Only when you accept death can you be sure to live as you want to live, and if you want to live forever, you will make that life, sometimes more sometimes less, miserable.
I want to live forever, but at the same time I know I won't, so I don't mind the vicissitudes of fate. Like a stone on the shore, one day I will wear out and that will be it.
Would you really, really, like to live forever? Because it is very easy to say "forever", but it is more than usually thought.
Forever are not 10 years more, or 100 years more, not 1,000 years more, not 10,000 years more, not 100,000 years, not 1,000,000 years, but thousands and thousands and thousands, and millions and millions and millions, and hundreds of billions of years.
It seems long enough for everything you do to lose all meaning or purpose.
I personally cannot with so much time, and if you think about it, to fear death is simply to fear the unknown, because we really don't know anything about it. To want to live forever is to fear death to some degree, and to refuse to experience something of which we will never know if we live forever.
I think about death a lot. And yeah, I mean that both ways. I have wanted to die hundreds of times before, and I also think about death as an entity in itself. What it entails, what it means for others, and ultimately what it means for me.
Since I become very attached to things, death scares me because it is an ending of a cycle, of a life. It means I no longer have what I used to have, and using this definition, I guess you could say I have died a thousand deaths over and over again during this lifetime. Each time being equally scary. But death also fascinates me for this same reason; it is the ending of a cycle, it means that something has finished, there is freedom and a space that wasn't there before. It's liberating.
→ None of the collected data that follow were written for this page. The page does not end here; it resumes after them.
Computed values

rhombohedral Ta2Mo2O11 in R-3m, +2.25% [11-20] uniaxial strain | PBE+D3(BJ) | electron effective mass m* 0.71 m_e
Pb2SO5 in C2/m, -3% uniaxial strain along [010], other dimensions held | DFT-PBE | avg. NN distance r_NN 1.806 Å | minimum distance from Pb to its nearest neighbors 2.305 Å | distance from Pb to its farthest first-shell neighbor 2.798 Å
rhombohedral Al2PAs in R3m | PBE+D4 | lowest zone-centre optic mode frequency (negative when imaginary) 88.33 cm⁻¹
tetragonal Ga4Al3As6Sb in I-4m2 | PBE+D3 | hole effective mass (harmonic mean over directions) 0.120 m_e
tetragonal Cs2ScTa2O8 in P4/mmm | DFT-r2SCAN | density of states within about 0.4 eV of the Fermi energy 0.382 states/eV per atom
rhombohedral K5Cl3Br2 in R-3m, under +3.6% shear between [0001] and [11-20] | WC | hole effective mass (harmonic mean over directions) 2.071 m_e
monoclinic SnSiO4 in C2 | DFT-PBE | computed E_g^dir 2.583 eV
orthorhombic Ag3Cu2NiSn2 in Amm2 | DFT-r2SCAN | density of states within about 0.2 eV of the Fermi energy 0.390 states/eV per atom
monoclinic YGaAlN3 in Cm, -1.5% [100] uniaxial strain | MACE-MPA-0 (machine-learned potential) | strain energy 1.526 meV/atom | uniaxial stress (tension positive) -2.480 GPa
cubic AgAu2Ga in F-43m | DFT-PBEsol (remark: without LO-TO splitting) | top zone-centre optical mode 135 cm⁻¹
rhombohedral Sn3Si4Ge7 in R3m, ordered, space group R3m, 43% unlike pairs | GFN1-xTB (tight binding) | total energy with respect to the R3m configuration with 29% unlike-atom pairs -11.30 meV/atom
NbSe2, nanosheet | DFT-r2SCAN | computed VBM–CBM gap 0.00 eV
Ni3Ag3Sn2 in R3m, at 20 GPa | DFT-PBEsol | density of states within about 0.2 eV of the Fermi energy 0.423 states/eV per atom
α-SnO in P4/nmm | LAK (remark: doubtful: the gap is so narrow that the bands may be crossed or inverted) | computed E_g^dir 2.275 eV [measured: smallest direct gap 2.27 eV]
orthorhombic MnGeP3 in Pnma | DFT-PBE | magnetic moment per atom 0.00 μB/atom
B20 MnSi in P2_13, -1.5% isotropic strain within the (001) plane | vdW-DF-cx | magnetic moment per atom 0.46 μB/atom [measured: unstrained MnSi (cubic B20, P213): saturation moment per atom 0.2 μB (single crystal, SQUID magnetometry)]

To answer your question, I guess I could say yes and no. I still have things I want to do, places to visit and people to see again, but at the same time it is all fleeting and not really all that important, so if death decides to visit... I guess I would go gladly.
Thousands of deaths.
When you talked about the cycle, you reminded me of something. I remember that when I was maybe like 12, I wrote that on a sheet of paper. "Death is the end of the cycle" or somethign like that. A teacher got really worried for me. I was just philosophising, didn't really mean to alarm anyone.
I think your thoughts about death are very similar to mine. I can't add much or refute you. It's hard to think about death like this when the whole of society is screaming "dying is bad!" and mourning and praying for those who leave us.
The wind blows, we die, a bird chirps.